The UCI race radio debate received a lot of attention around 12 months ago regarding their use in the pro peloton. This debate was miles away from the amateur racing scene and national series racing such as the NRS here in Australia where no rider communication is allowed, other than word of mouth out of the team car.
As is usually the case, technology moves a lot faster than the regulators, the UCI included. After a few rides with the Garmin Edge 520 and it displaying my incoming text messages without lifting a finger..... I wondered how this could be used in other ways.
Picture this - A team in a peloton of 160 riders equiped with Garmin Edge 520 (or 1000) units, mobile phones in their back pockets, and race updates/instructions bring sent via group message to them from the team car.
No dropping back for instructions and immediate communication to all team riders.
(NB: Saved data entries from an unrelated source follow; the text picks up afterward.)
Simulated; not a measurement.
{"formula": "NaPtTeO6", "space_group": "P-31c", "property": "magnetic ground state among collinear orders", "method": {"name": "r²SCAN", "program": "dft", "known_error": "On oxides and halides that come out as metals without a U in our tests, it told rightly whether a magnet has a net moment or is an antiferromagnet in 25 of 44, and gave moments to 32 of 38 that have no magnetic order. Its competing phases and elements may have used any of our builds. Put on one zero, their energies agreed within 0.13 meV per atom in nine of ten, but about one magnetic run in fifty ended in another state."}, "notes": ["The moments are spins alone, and a site's is that within a sphere whose radius is about 0.4 of its atom's shortest bond.", "The values with spin–orbit coupling rest on a further run, with no atom moved and the spins started along c. All the others leave it out.", "Without a U, r²SCAN can turn an insulating oxide or halide with moments into a metal.", "r²SCAN can give a metal moments that are too large, or that the real one lacks, and can choose the wrong order."], "caution": "Some of these results are doubtful; see the notes after them.", "values": {"magnetic_order": "ferromagnetic", "kind_of_order_is_decided_in_this_method": false, "net_moment_μB_per_formula_unit": 1.0, "magnetisation_T": 0.099, "site_moments_μB": {"Pt": 0.28, "O": 0.1}, "spin_polarisation_at_fermi_level_percent": -100, "whole_band_gap_of_the_insulating_spin_eV": 3.0, "with_spin_orbit": {"sizes_of_spin_moments_μB": {"Pt": 0.24}, "net_spin_moment_μB_per_formula_unit": 0.83}, "without_it_on_the_same_k_points": {"sizes_of_spin_moments_μB": {"Pt": 0.27}, "net_spin_moment_μB_per_formula_unit": 1.0}, "list_of_orders": [{"order": "parallel spins", "energy_meV_per_magnetic_atom": 0}, {"order": "spins opposed in half of the Pt–Pt pairs at 5.88 Å", "energy_meV_per_magnetic_atom": 3.7}, {"order": "spins opposed in all of the Pt–Pt pairs at 5.88 Å", "energy_meV_per_magnetic_atom": 6.0}]}, "structure": {"cell": {"a": 5.189, "c": 10.108}, "sites": [["Na", "2b", 0, 0, 0], ["Pt", "2c", "1/3", "2/3", 0.25], ["Te", "2d", "2/3", "1/3", 0.25], ["O", "12i", 0.005, 0.3693, 0.6446]], "relaxed_in": "r²SCAN", "starting_structure": "a calculated one from the Alexandria database"}, "ground_state": {"method": "r²SCAN", "program": "dft", "energy_above_hull_meV_per_atom": 43}, "notes_on_the_results": {"notes": ["By their coarse meshes of k-points, the list's energies can be several meV off.", "The polarisation is averaged over about 0.1 eV, and is negative since it favours the minority spin.", "The magnetic order is undecided, since the lowest states are too close to rank with confidence. One of them has opposed spins and no net moment, and the values are for another.", "This is the lowest state found from 14 collinear starts. The list's distances and energies, per Pt, are from rougher runs with fewer k-points, on one structure close to the final one. With the full k-points, and relaxed only where that promised a gain, the best other state lies 3.7 meV per Pt higher.", "It is a half-metal, with its gap in the majority spin."]}}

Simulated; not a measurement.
{"formula": "YSc3Pt4", "space_group": "P4/mmm", "property": "plasma frequency and Fermi velocity", "method": {"name": "r²SCAN", "program": "The DFT code and BoltzTraP2 26.3.1", "known_error": "In our tests on 28 metals, its plasma frequencies missed the measured ones by 13% in the median and were mostly too high, most of all in the magnets Fe and FeSn, at 1.7 and 2.6 times the measured."}, "notes": ["BoltzTraP2 interpolated the bands from 847 irreducible k-points. The sums over the Fermi surface are at 300 K, without spin–orbit coupling. The plasma frequency is Drude's, unscreened. All electrons are taken to have one mean free path λ, which isn't calculated. Correlations that make electrons heavier are left out."], "structure": {"cell": {"a": 4.716, "c": 6.686}, "sites": [["Y", "1a", 0, 0, 0], ["Sc", "1b", 0, 0, 0.5], ["Sc", "1c", 0.5, 0.5, 0], ["Sc", "1d", 0.5, 0.5, 0.5], ["Pt", "4i", 0, 0.5, 0.2638]], "relaxed_in": "r²SCAN", "starting_structure": "a calculated one from the Alexandria database"}, "values": {"plasma_frequency_eV": 6.65, "rms_fermi_velocity_1e5_m_per_s": 7.61, "resistivity_times_mean_free_path_1e-16_ohm_m2": 8.72, "lowest_plasma_frequency_eV": 6.63, "highest_plasma_frequency_eV": 6.65, "resistivity_times_mean_free_path_along_best_axis_1e-16_ohm_m2": 8.66, "resistivity_times_mean_free_path_along_worst_axis_1e-16_ohm_m2": 8.75}, "ground_state": {"method": "r²SCAN", "program": "dft", "energy_above_hull_meV_per_atom": 58, "magnetic_order": "none"}, "notes_on_the_results": {"notes": ["The plasma frequency is 6.65 eV in the ab plane and 6.63 along c, with a root mean square of 6.65. On their own k-mesh, these sums have 0.54 states per eV and atom at the Fermi level.", "The resistivity times λ is 8.75 × 10⁻¹⁶ Ω m² in the ab plane and 8.66 along c, with a harmonic mean of 8.72."]}, "run_times": {"this_property": ["r²SCAN single point with band energies, 2 runs (8 atoms, 294 k-points): 10 s (bands at 60 k-points) and 10 s (bands at 144 k-points) on 4 vCPUs (AMD EPYC).", "r²SCAN single point with band energies, 5 runs (8 atoms, 294 k-points): from 8 s (bands at 320 k-points) to 16 s (bands at 847 k-points) on 16 vCPUs (AMD EPYC), summing to 59 s.", "BoltzTraP2, band interpolation and Boltzmann transport, 4 runs (8 atoms, 7 bands): from 9 s (144 irreducible k-points) to 15 s (847 irreducible k-points) on 4 vCPUs (Intel Xeon), summing to 45 s.", "Together these used 20 vCPU-minutes."]}}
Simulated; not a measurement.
{"formula": "Pu(OH)2Br", "space_group": "P2_1/m", "property": "magnetic ground state among collinear orders", "method": {"name": "r²SCAN+U (U = 1 eV on Pu)", "program": "dft", "known_error": "Our tests don't give its error for the magnetic order of a compound of Np or Pu, and it can choose the wrong order, or give one to a crystal that really has none."}, "notes": ["The moments are spins alone, and a site's is that within a sphere whose radius is about 0.4 of its atom's shortest bond.", "The values with spin–orbit coupling rest on a further run, with no atom moved and the spins started along c. All the others leave it out. A small change in an actinide's spin doesn't show that the coupling matters little.", "The moments on plutonium are the spins alone, without the orbital moment, which opposes the spin and is usually as large or larger. The real moments on plutonium, and their order, may be quite different, or they may vanish. With five 5f electrons plutonium's real moment is about 1 μB at most, and with six it is zero, so a larger spin here doesn't mean a larger real moment.", "With spin–orbit coupling a gap in r²SCAN+U is usually too narrow, so it needn't be nearer the real one than the gap without."], "caution": "Some of these results are doubtful; see the notes after them.", "values": {"magnetic_order": "antiferromagnetic", "kind_of_order_is_decided_in_this_method": true, "net_moment_μB_per_formula_unit": 0.0, "site_moments_μB": {"Pu": [4.49, -4.49]}, "with_spin_orbit": {"sizes_of_spin_moments_μB": {"Pu": 4.33}}, "without_it_on_the_same_k_points": {"sizes_of_spin_moments_μB": {"Pu": 4.49}}, "list_of_orders": [{"order": "the ground state's order (spins opposed in none of the Pu–Pu pairs at 3.95 Å, all at 4.01 Å and all at 4.13 Å)", "energy_meV_per_magnetic_atom": -1.9}, {"order": "spins opposed in none of the Pu–Pu pairs at 3.95 Å, all at 4.01 Å and none at 4.13 Å", "energy_meV_per_magnetic_atom": -1.4}, {"order": "spins opposed in all of the Pu–Pu pairs at 3.95 Å, half at 4.01 Å, half at 4.13 Å and all at 7.11 Å", "energy_meV_per_magnetic_atom": -1.1}, {"order": "spins opposed in all of the Pu–Pu pairs at 3.95 Å, half at 4.01 Å, half at 4.13 Å and none at 7.11 Å", "energy_meV_per_magnetic_atom": -0.9}, {"order": "parallel spins", "energy_meV_per_magnetic_atom": 0}]}, "structure": {"cell": {"a": 6.277, "b": 3.952, "c": 7.114, "beta": 113.06}, "sites": [["Pu", "2e", 0.1875, 0.25, 0.3727], ["O", "2e", 0.0722, 0.25, 0.6578], ["O", "2e", 0.6053, 0.25, 0.4302], ["H", "2e", 0.1961, 0.25, 0.7923], ["H", "2e", 0.6121, 0.25, 0.2968], ["Br", "2e", 0.733, 0.25, 0.9432]], "relaxed_in": "r²SCAN+U (U = 1 eV on Pu)", "starting_structure": "a calculated one, made by putting other elements into a structure from the Materials Project or the Crystallography Open Database and relaxing it with the learned potential PET-OMat"}, "ground_state": {"method": "r²SCAN+U", "program": "dft", "energy_above_hull_meV_per_atom": 0}, "notes_on_the_results": {"notes": ["By their coarse meshes of k-points, the list's energies can be several meV off.", "Spins are parallel out to 3.95 Å, and opposed in all of the Pu–Pu pairs at 4.01 Å and in all at 4.12 Å. The spins form (001) layers 1.7 to 4.9 Å apart, two up and two down.", "This is the lowest state found from 12 collinear starts. The list's distances and energies, per Pu, are from rougher runs with fewer k-points, on the structure relaxed from parallel spins. With the two compared states relaxed and with the full k-points, this state lies 0.6 meV per Pu below parallel spins. The list leaves out further states, from −0.1 up.", "The electrons with a U may settle in several states, and this is the lowest that a search found in this cell."]}}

And no easy way this can realistically be stopped from happening. I suspect most riders and teams already have the hardware to do this right now.
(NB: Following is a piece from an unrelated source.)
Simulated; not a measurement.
{"formula": "KNaSi2O5", "space_group": "P2_1/c", "property": "band gap under pressure", "method": {"name": "r²SCAN, from cells of slightly less and more volume with the shape and atoms relaxed, at 0 K", "program": "dft", "known_error": "In our tests of r²SCAN on nine mostly stiff crystals without moments, the gap's dE/d ln V was on average 1.0 eV from the measured one and its dE/dP 7 meV per GPa, though a soft crystal's error per GPa can be many times that."}, "notes": ["The remaining notes are on the crystal's structure and ground state.", "The gap in r²SCAN is typically 20 to 30% too narrow, by our tests."], "structure": {"cell": {"a": 4.842, "b": 13.576, "c": 7.419, "beta": 91.31}, "sites": [["K", "4e", 0.2001, 0.2009, 0.2868], ["Na", "4e", 0.277, 0.5939, 0.9749], ["Si", "4e", 0.1951, 0.0488, 0.7824], ["Si", "4e", 0.2983, 0.6305, 0.5138], ["O", "4e", 0.1297, 0.5694, 0.6683], ["O", "4e", 0.2197, 0.7416, 0.4913], ["O", "4e", 0.2495, 0.0743, 0.5793], ["O", "4e", 0.2518, 0.5695, 0.3213], ["O", "4e", 0.3731, 0.1146, 0.9305]], "relaxed_in": "r²SCAN", "starting_structure": "a measured one from the Crystallography Open Database"}, "values": {"gap_slope_with_pressure_meV_per_GPa": 96.9, "gap_slope_with_log_volume_eV": -4.26, "least_direct_gap_slope_with_log_volume_eV": -4.26, "hydrostatic_bulk_modulus_GPa": 43.9}, "ground_state": {"method": "r²SCAN", "program": "dft", "energy_above_hull_meV_per_atom": 0, "band_gap_eV": 5.36, "magnetic_order": "none"}, "notes_on_the_results": {"notes": ["With 2% less and more volume (steps of 0.02 in ln V), and the shape and atoms relaxed, the pressure changes by +0.95 and −0.81 GPa, which is a bulk modulus of 43.9 GPa. Each 1% of volume changes a by 0.29%, b by 0.18% and c by 0.53%, and the angles too.", "The r²SCAN gap changes by +87 meV when squeezed and by −84 meV when stretched, so dE/d ln V is −4.26 eV and dE/dP is 96.9 meV per GPa.", "The gap stays direct, so the least direct gap has nearly the same slope."]}, "run_times": {"this_property": ["r²SCAN relaxation in a fixed cell, 9 runs (36 atoms, 80 k-points): from 22 s (2 steps) to 45 s (5 steps) on 16 vCPUs (AMD EPYC), summing to 5.4 min.", "r²SCAN single point with band energies, 3 runs (36 atoms, 20 k-points): from 12 s to 16 s (both of those: bands at 27 k-points) on 16 vCPUs (AMD EPYC), summing to 41 s.", "Together these used 97 vCPU-minutes."]}}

Technically there are regulations in place to stop this happening (see below). However, short of banning all next-gen cycle computers and checking riders pockets for mobile phones, it is impossible to enforce.
Cycling Australia – Technical Regulations
3.8.14 The use of iPods, MP3 players etc, reading devices or sunglasses fitted with portable music players and any other type of entertainment devices including mobile phones and wireless transmitters (Bluetooth etc) shall be strictly forbidden during competition and warm up periods on the road prior to the event.
3.8.15 During races the use of radio links or other means of communication with the riders is not permitted.
From local races to NRS tours, and everything in between. Don't be surprised if the rider next to you looks at their Garmin and goes on the attack, or somehow a whole team magically knows something you don't in a race.
Sprint point distances, who's getting dropped, KOM point calculations, weather conditions, changes in team plans, get creative and the list becomes endless.
At this point in time it is only one-way communication, stand-by for that to change in the near future too.
This little feature is a tactical game changer for racing, but a migraine for race officials.